Ground-based imaging of the edge-on spiral, NGC 891
The stars in the Milky Way are generally grouped into stellar populations, building blocks that provide insight into the process of galaxy assembly. The traditional populations are the near-spherical, metal-poor Halo, representing the first significant burst of star formation; the Disk, whose constituents have higher metallicities, a flattened density distribution (which defines the Galactic Plane) and significant angular momentum, suggesting a formation history that includes collapse and dissipation; and the central Bulge, which, with a spheroidal distribution and broad metallicity range, may be something of an amalgam of disk and halo. The original models for the Disk envisaged a relatively simple population, with a continuous star formation history and an exponential density distribution, both radially and perpendicular to the Plane. However, in the mid-1980s, starcount analyses revealed more complexity in the vertical density distribution, with evidence for two components with scaleheights ~300 and 1000-1300 pc. The extended component is clearly old (>9 Gyrs in age). A variety of emchanisms have been proposed for its formation, dubbed the thick disk, including dynamical scattering within the early disk, formation in situ, or perturbations as the result of major or minor mergers. Ground and space-based observations show that other spiral galaxies possess a similar component. Clearly, the frequency of such systems and their age distribution offer clues to the merging history of the average spiral galaxy. The present program will use ACS and WFC3 to image three massive edge-on spirals at several locations perpendicular to the Plane, with the aim of resolving the underlying stellar populations and tracing the metallicity distribution and overall morphology of the extended disk components.

GO 13444: Constraining the size of intergalactic clouds with QSO pairs


Radio imaging of the Magellanic Stream and intergalactic clouds in the vicinity of the Milky Way (NRAO)
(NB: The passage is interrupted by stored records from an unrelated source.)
First-principles data

ordered CsGe0.5Sn0.5I3 (P4/m, #83); GGA-PBEsol; computed lowest direct bandgap 0.165 eV [experimental value: CsGe0.5Sn0.5I3 (alloy, R3m): band gap = 1.5 eV (film, optical absorption)]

crystal; space group; case; experiment; theory; remark; result
D022 TiAl3; I4/mmm; (100) surface, 7.6 Å film; -; DFT (PBE); -; density of electronic states g(E) within roughly 0.2 eV on either side of the Fermi level 0.740 states/eV per atom
Cd5STe4; Cm, No. 8; neutral Cd-site vacancy (V(Cd)) (site 2 of 5), 30 atoms per supercell; -; r2SCAN meta-GGA; -; "mean outward relaxation of the nearest neighbours around the defect 0.112 Å; max. displacement of host atoms 0.307 Å"
MgAl2O4; R3m; Hg substituting for Al (4-fold site), 1 in 8; -; DFT (PBEsol); -; "lattice parameter along the a axis 5.765 Å; length of lattice vector c 14.53 Å; ⟨d_NN⟩ (dopant site, 4-fold coordination) 2.155 Å; per-atom volume change ΔV/V_0 5.313 %"
AlGaNAs; P3m1, No. 156; -; -; DFT (PBE); -; "density of electronic states g(E) within roughly 0.2 eV on either side of the Fermi level 0.136 states/eV per atom; average Fermi velocity 3.875 10⁵ m/s"
monoclinic ZrO2(010) surface; -; film thickness 7.8 Å; bulk ZrO2 (monoclinic, P21/c): smallest direct gap 5.3 eV (electron energy loss spectroscopy); DFT (PBE); -; calculated minimum vertical band gap 1.998 eV
NbSeSBr2; C2/m, No. 12; isolated sheet, 1-layer-thick film; -; PBE+D3(BJ); doubtful; harmonic mean of the directional hole effective masses 2.096 m₀
Sc2Ge2Te5; P-3m1, No. 164; Sb at the Te position (Sb(Te)) (next to 3 Sc), on 1 of 20 sublattice sites; -; rev-vdW-DF2; -; "lattice parameter along the a axis 4.157 Å; length of lattice vector c 17.05 Å; ⟨d_NN⟩ (dopant site, 3-fold coordination) 2.865 Å; per-atom volume change ΔV/V_0 -0.645 %"
hcp Pb; P63/mmc; (0001) surface, 14.6 Å film; Pb (Fm-3m): work function 4 eV (value at 0 K); WC; -; workfunction 3.62 eV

Galaxy formation, and the overall history of star formation within a galaxy, clearly demands the presence of gas. The detailed evolution therefore depends on how gas is accreted, recycled, circulated through the halo and, perhaps, ejected back into the intergalactic medium. Tracing that evolutionary history is difficult, since gas passes through many different phases, some of which are easier to detect than others. During accretion and, probably, subsequent recycling, the gas is expected to be reside predominantly at high temperatures. The most effective means of detecting such gas is through ultraviolet spectroscopy, where gas within nearby systems can be detected as absorption lines superimposed on the spectra of more distant objects, usually quasars. Such observations show the presence of extensive clouds of material in the intergalactic medium in the low redshift universe. The aim of the present program is to set constraints on the spatial size of these objects by using the Cosmic Origins Spectrograph to obtain spectra of QSOs lying at relatively small angular separation on the sky. These QSO pairs lie only 2 to 5 arcminutes apart, corresponding to linear separations of ~20-50 kpc. Matching the absorption spectra in these objects, and searching for lines that match, can therefore constrain the size of foreground IGM clouds.